*** Text passage Section Begins ***

Re: "Empty" Text Nodes from Arkin on 1999-02-26 (www-dom@w3.org from January to March 1999)

From: Arkin <arkin@trendline.co.il>
Date: Fri, 26 Feb 1999 11:32:22 -0500
CC: www-dom@w3.org
Message-ID: <36D6CC96.C6BC60C6@trendline.co.il>
Oliver Becker wrote:
> 
> Ok, let's summarize:
> 
> The XML spec states that "An XML processor must always pass all
> characters in a document that are not markup through to the
> application".
> 
> My question: on which level the DOM is aligned?
> Is it attached to a XML parser, or is it more
> attached to a XML application?

I think this is one point where the XML/DOM specification totally blew
it off. The above specification works well if your application is
responsible for constructing the document tree from a parsed document.
That's how the SAX parser API works, and you application can accept or
reject whitespaces. The parser will let your application know when text
is just whitespace.

In real life, most applications will just call some parser or other
black box function and get a full DOM document tree in return. They will
then iterate through the tree and either meet or won't meet whitespaces.
I believe this specific use of the DOM is going to be very common, and
is not clearly defined.

Assume that you write an application that retrieves a DOM document tree
in some way (say, from a CORBA server). You then start iterating through
it looking for interesting information. When testing the application,
you use a validating parser, so whitespaces are removed from the
document. You then run the application but notice a degradation in
performance, so you turn the validation off, figuring all documents are
correct anyway. Now it breaks, because the DOM document tree contains
whitespaces that previously did not exist, and your application does not
skip them.

It could even break if you opted to use a different parser, or
reformatted the document.

It's not big deal to either transform the DOM tree to lose whitespaces,
use a suitable iterator to skip them (org.w3c.dom.fi.NodeIterator), or
simply expect whitespaces. Only problem is, it does not appear in the
specs, and so will most likely not appear in any books, articles or code
examples we're likely to read, so we'll never know about it until the
first time we write code.

I think the W3C has the obligation to strictly clarify this point in the
specification, so that: a) all parsers behave consistently, b) any
undefined behavior is left as an option, not the default, c)
applications can be written with more confidence. From the specification
the issue will likely propogate to books, articles and knowledge bases,
where even those not technically inclined to reading terse RFCs will
find it.

Arkin


> In the latter case (validating parser with known DTD) the object
> structure should not contain text nodes with whitespaces if the
> content model of the element doesn't contain #PCDATA and xml:space
> is not "preserve".
> 
> On the other hand it's no big effort transforming a DOM tree with
> whitespace text nodes into another one without them ...
> 
> Regards,
> Oliver
> 
> /-------------------------------------------------------------------\
> |  ob|do        Dipl.Inf. Oliver Becker                             |
> |  --+--        E-Mail: obecker@informatik.hu-berlin.de             |
> |  op|qo        WWW:    http://www.informatik.hu-berlin.de/~obecker |
> \-------------------------------------------------------------------/
Received on Friday, 26 February 1999 11:38:23 UTC

*** Text passage Section Ends ***

Work order —
In the email on "empty" text nodes above, which iterator does Arkin name as a way to skip whitespace?

*** Supplied material Section Begins ***

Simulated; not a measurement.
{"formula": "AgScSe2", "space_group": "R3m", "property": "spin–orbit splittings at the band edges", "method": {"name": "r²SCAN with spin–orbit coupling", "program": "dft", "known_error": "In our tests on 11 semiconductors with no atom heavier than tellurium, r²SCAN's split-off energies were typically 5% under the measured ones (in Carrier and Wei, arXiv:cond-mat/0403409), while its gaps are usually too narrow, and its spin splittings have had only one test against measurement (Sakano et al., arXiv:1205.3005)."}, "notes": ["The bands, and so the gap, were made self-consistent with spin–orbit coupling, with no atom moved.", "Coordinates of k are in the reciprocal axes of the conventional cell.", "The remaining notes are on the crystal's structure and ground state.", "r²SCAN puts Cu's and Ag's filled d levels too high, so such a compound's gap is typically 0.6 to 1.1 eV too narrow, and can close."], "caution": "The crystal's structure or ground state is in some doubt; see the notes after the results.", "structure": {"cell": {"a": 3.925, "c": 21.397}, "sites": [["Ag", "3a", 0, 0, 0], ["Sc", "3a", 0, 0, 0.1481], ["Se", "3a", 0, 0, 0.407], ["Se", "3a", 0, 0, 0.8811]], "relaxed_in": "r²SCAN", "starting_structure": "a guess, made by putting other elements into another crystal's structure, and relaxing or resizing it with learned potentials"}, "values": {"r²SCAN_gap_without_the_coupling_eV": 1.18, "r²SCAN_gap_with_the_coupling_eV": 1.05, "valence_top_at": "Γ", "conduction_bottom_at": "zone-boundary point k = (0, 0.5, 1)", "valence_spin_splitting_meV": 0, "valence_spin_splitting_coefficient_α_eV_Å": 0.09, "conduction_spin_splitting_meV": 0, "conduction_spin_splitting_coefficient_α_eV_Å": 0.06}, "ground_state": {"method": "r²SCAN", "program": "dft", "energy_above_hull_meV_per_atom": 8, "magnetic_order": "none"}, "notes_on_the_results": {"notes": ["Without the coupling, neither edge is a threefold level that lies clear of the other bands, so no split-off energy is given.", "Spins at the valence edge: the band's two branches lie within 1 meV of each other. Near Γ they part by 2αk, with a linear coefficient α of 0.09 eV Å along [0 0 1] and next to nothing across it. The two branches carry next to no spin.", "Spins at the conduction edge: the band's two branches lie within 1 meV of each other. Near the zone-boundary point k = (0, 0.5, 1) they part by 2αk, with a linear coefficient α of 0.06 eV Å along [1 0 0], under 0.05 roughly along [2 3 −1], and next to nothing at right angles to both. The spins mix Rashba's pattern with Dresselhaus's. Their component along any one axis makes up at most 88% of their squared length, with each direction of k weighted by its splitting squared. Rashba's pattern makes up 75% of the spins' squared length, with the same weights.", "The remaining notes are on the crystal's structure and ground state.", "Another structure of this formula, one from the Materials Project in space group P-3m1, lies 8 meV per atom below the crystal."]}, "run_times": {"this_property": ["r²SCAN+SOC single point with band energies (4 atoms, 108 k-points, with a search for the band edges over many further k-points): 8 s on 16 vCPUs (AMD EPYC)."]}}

*** Supplied material Section Ends ***

Result of the exercise —
org.w3c.dom.fi.NodeIterator